The paint wanted to fisheye on me when I applied very much at at time. (little crater looking spots where the paint was not sticking to the primer).
When I applied the paint in very light coats it worked good but took a lot longer. It took about 3 hours to get the base coat on this way, but it looked great!
I should have known there was something wrong at this time.
Saturday, I started on the clearcoat. When I sprayed the paint it was hard to see how I was doing
because of the poor lighting and I think because looking straight at the white paint is more difficult then looking from an angle. At least to see the flaws.
When I got done I could see a lot of those little crater marks in the clearcoat. I believe it is because my filter is not working properly. The filter/regulater at the compressor is old. I have a 5HP single stage Sanborn compressor with a 60 gal tank that I bought about 15 years ago. It is not used a lot, but I never have changed the filter. I did use one of those throw-away plastic filters at the gun, but something was getting through. (water/oil)
I also got some runs that I just could not see while applying the clear. I tried to keep a wet layer but there is a fine line between wet and too much. Especially on the lower parts of the bumper. My first try I figured I would have problems.
Anyway, I need to wet sand these blimishes out before applying a second coat of clear. I also have some orange peal, but that's minimal.

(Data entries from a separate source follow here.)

Calculated properties

reaction Ru(C6H6)(chd)* → Ru(cyclo[CCHCHCHCHCH])(chd)* + H* on Ru(0001) precovered with 7.5 NH per nm², 1.59 nm² cell, chd: 1,3-cyclohexadiene
functional: RPBE//rev-vdW-DF2
energy of the transition state relative to the gas-phase reactant: 1.75 eV

MoCl5* dissociation to MoCl4* + Cl* on H/Mo(110) with 10.7 H atoms/nm², surface cell area 1.12 nm²
functional: optB88-vdW//rev-vdW-DF2
remark: the same calculation in rev-vdW-DF2 missed its lab check on clean surfaces' barriers; the saddle has no imaginary mode on a rigid slab; the layer rearranges into a higher form than its reference, and a lower one may exist
energy of the transition state relative to the gas-phase reactant: -4.62 eV

*SiClI3 → *SiClI2 + *I on CoSi2(111) (Si-terminated)
functional: RPBE//rev-vdW-DF2
energy of the transition state relative to the gas-phase reactant: 0.82 eV

decomposition of surface-bound Al(CH3)Cl2 to surface-bound Al(CH3)Cl and chlorine adatom on Ni(111)
functional: r2SCAN+rVV10//rev-vdW-DF2
remark: the same calculation in rev-vdW-DF2 missed its lab check
energy of the transition state relative to the gas-phase reactant: -2.11 eV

- trigonal Au₂Cu₃InSn₆ (P3̄m1): SOGGA11 electronic density of states near the Fermi level (within about 0.4 eV) 0.398 states/eV per atom
- tetragonal MgIr₈ (I4/mmm): SevenNet-0 (machine-learned potential) (remark: without LO-TO splitting) highest-frequency Γ mode without LO–TO splitting 277 cm^-1
- tetragonal La₃TiPd₁₂ (P4/mmm), neutral Pd monovacancy (site 3 of 5), 32-atom simulation cell: r2SCAN meta-GGA electronic density of states near the Fermi level (within about 0.4 eV) 0.272 states/eV per atom
- CdSn5Se6 (C2/m), neutral Sn-on-Se antisite (site 2 of 2), 36-atom cell: r2SCAN meta-GGA mean radial shift ⟨Δr⟩ of the defect's first neighbours (negative if inward) 0.007 Å, greatest distance moved by any host atom 0.203 Å
- Au3In4Bi3 (P3m1), (11-20) surface, 4.4 Å film: r2SCAN meta-GGA work function 4.10 eV
- hexagonal MgO (magnesium oxide) (P6₃mc), (112̄0) surface plane, film 8.1 angstroms in thickness: BEEF-vdW valence band maximum below the vacuum level 5.71 eV; vs experiment: MgO (Fm-3m): ionisation energy 6.7 eV (MIES)
- monoclinic TiCo₂NiSi₂ (P2₁/m), neutral C interstitial, 24-atom supercell, referenced to the pure elements: HSE06 hybrid DFT (remark: doubtful: it includes the strain energy of another functional's geometry) formation energy E_f 0.80 eV
- monoclinic SrSiAs₂O₈(100) (C2/m), film 3.9 angstroms in thickness: r2SCAN+D4 electron affinity χ 5.65 eV
- rhombohedral MgAu₄CuAl₂ (R3̄m): vdW-DF3-opt1 (remark: doubtful: it includes the strain energy of another functional's geometry) ΔEf -0.38 eV/atom
- monoclinic Hf₂Zr₂FeNiAs₂ (Pm): PET-OMat-S (machine-learned potential) alloy formation enthalpy from the Pm parent compounds Zr₄FeNiAs₂ and Hf₄FeNiAs₂ 3.668 meV/atom
- LuYO4, (010) film, about 7 Å thick (on the ordered crystal's own axes), with Dy for the outermost Lu: DFT (PBEsol) maximum atom-resolved spin moment 4.771 μ_B
- rhombohedral Ca₄Ag₂InGa (R3̄m): r2SCAN meta-GGA cell volume per atom 25.7 Å3/atom
- monoclinic BaSr₃Zn₂ (C2/m), neutral H interstitial, 36-atom supercell, referenced to the pure elements: HSE06 hybrid DFT (remark: doubtful: it includes the strain energy of another functional's geometry) formation energy E_f -0.69 eV
- tetragonal Sc₂VIr₅B₂ (P4/mbm): PBEsol+DMFT long-time d-shell moment in the paramagnet (maximum over sites) 0.746 μ_B, max. d-shell μ_inst 1.918 μ_B
- tetragonal Ba₂Cu₃Se₂O₂(100) (I4/mmm), film 8.0 angstroms in thickness: r2SCAN meta-GGA (remark: doubtful) electronic density of states near the Fermi level (within about 0.2 eV) 0.239 states/eV per atom
- rhombohedral Hf₄C₃S (R3̄m), neutral H interstitial, 32-atom simulation cell: r2SCAN+D3(BJ) electronic density of states near the Fermi level (within about 0.4 eV) 0.235 states/eV per atom
- rhombohedral CsScS₂ (R3̄m), Ti incorporated on the Sc sublattice, on 1 of 7 sublattice sites: HSE06 hybrid DFT (remark: doubtful) computed max. energy gap near EF 2.019 eV
- NiCu3Al (R3m): MS1 electronic density of states near the Fermi level (within about 0.2 eV) 0.509 states/eV per atom, maximum atom-resolved spin moment 0.469 μ_B
- Y₃NiIn₅, thin film exposing the (101̄0) face, ca. 13 Å thick, in the ordered crystal's own setting, outermost In sites occupied by Cd: HSE06 hybrid DFT electronic density of states near the Fermi level (within about 0.2 eV) 0.443 states/eV per atom
- LaCrS3 (Pnma), (001) surface, 6.5 Å film: HSE06 hybrid DFT magnetic moment 0.60 Bohr magnetons per atom
- tetragonal Sn₄GeTe₅(100) (I4), film 9.8 angstroms in thickness: HSE06 hybrid DFT valence band maximum below the vacuum level 4.65 eV
- PtPd3 (I4/mmm), (100) surface, 5.8 Å film: mBEEF computed band-gap energy 0.00 eV
- rhombohedral CoPdGe₂Si₂ (R3m), In incorporated on the Si sublattice (4-fold site), on 1 of 8 sublattice sites: DFT (PBEsol) electronic density of states near the Fermi level (within about 0.4 eV) 0.311 states/eV per atom
- trigonal BaSc₂S₃ (P3̄m1), Ta incorporated on the Sc sublattice, on 1 of 8 sublattice sites: MS-PBEl ΔE_sub 3.61 eV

Simulation summary

| Crystal | Symmetry | System | Theory | Remark | Result |
|---|---|---|---|---|---|
| Ti2WIn | P4/mmm | +3% uniaxial strain along [110], other dimensions held | hybrid DFT (HSE06) | without LO-TO splitting | highest optical phonon frequency at Γ 304 cm-1 |
| orthorhombic C2GeSi5 | Pmm2 | +2.4% uniaxial strain along [100] | hybrid DFT (HSE06) | without LO-TO splitting | highest optical phonon frequency at Γ 681 cm-1 |
| VNi6Bi | P4/mmm | -3% biaxial strain in the (001) plane, other dimensions held | SevenNet-0 (machine-learned potential) | - | lowest zone-center optical phonon frequency (negative if imaginary) 84.51 cm-1 |
| orthorhombic Al3As2N | Cmc2_1 | - | DFT-PBEsol | - | ΔH_f -0.67 eV per atom |
| Cu2TeI6 | R-3 | - | rVV10 | - | C44 5.52 GPa; highest phonon frequency at q = 0 for the cell used in the calculation 173.6 cm-1; isotropic Poisson ratio (VRH) 0.312 |
| 1T-HfS2 | - | - | PET-MAD-S 1.6+D3(BJ) (machine-learned potential) | - | mean phonon thermal conductivity κ_ph at a temperature of 300 K 11.63 W/m·K; 300 K lattice thermal conductivity (LTC) transverse to the c axis 16.44 W/m·K; c-axis lattice thermal conductivity at 300 K 2.004 W/m·K; mean phonon thermal conductivity κ_ph at 300 K, excluding phonon-isotope scattering 11.73 W/m·K |
| rhombohedral AsLa2Sb | R-3m | - | HISS | - | computed bandgap energy 0.00 eV |
| monoclinic MoO8WY2 | C2 | - | HSE03 | doubtful: the cell and its end members may not have kept one structure | alloy formation enthalpy from the C2/c parent compounds YWO4 and YMoO4 -46.26 meV per atom |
Computed values

| compound | symmetry | functional | remark | ΔHf [eV per atom] |
|---|---|---|---|---|
| FeNaO3 | R-3 | SOGGA | doubtful: it includes the strain energy of another functional's geometry | -1.35 |
| SnCd4S5 | I4/mmm | PBEsol | - | -0.51 |
| Al3InN3As | Cm | r²SCAN | - | -0.73 |
| PdNi3PtZr | Cc | HSE06 | doubtful: it includes the strain energy of another functional's geometry | -0.46 |
| HgCsN3O6 | R3 | MACE-MPA-0 (machine-learned potential) | - | -0.68 |
| ordered Tl2Cd0.5Hg0.5Se2 | P2/m | r²SCAN | - | -0.37 |
| HfCa2O4 | I4/mmm | r²SCAN | doubtful | -3.38 |
| Ta2WNbTe8 | Pmm2 | r²SCAN+rVV10 | - | -0.34 |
Computed values

formula, symmetry, case, method, result
LaNaNbO6Sc, C2/m, -, r2SCAN meta-GGA, lattice constant a 7.931 Å; lattice constant b 8.024 Å; lattice constant c 8.026 Å; density 5.146 g/cm³; mean distance to the nearest neighbour 2.088 Å; β of the conventional cell 90.11 °
NbO8Ru3, Cmmm, at p = 4 GPa, DFT (PBEsol), volume 11 Å³/atom
ordered InSbS1.5Te1.5, Cm, -, DFT (PBEsol), mean electron mass 0.27 m_e
MoTe2 (molybdenum ditelluride), -, free-standing 2D crystal, HSE06 hybrid DFT, calculated band gap 1.8 eV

Here are pics of the clearcoat with the blimishes. It actually looks good from a distance, but up close, it needs some work
Sunday I wetsanded it down fairly smooth. Took about 4 hours, but I got out all the runs and craters. This clearcoat is tough. 1500 grit paper takes some work.
A couple of the runs were in a curved area that was diffult to sand evenly. I broke through the color into the primer. I used an airbrush to re-apply the color to these spots. I also used the airbrush for the mirrors.
I also bought a new filter to mount at the compressor and an extra line filter in addition to the throw-away.
Now I need to wash down the mess from wet sanding and apply a second coat of clear.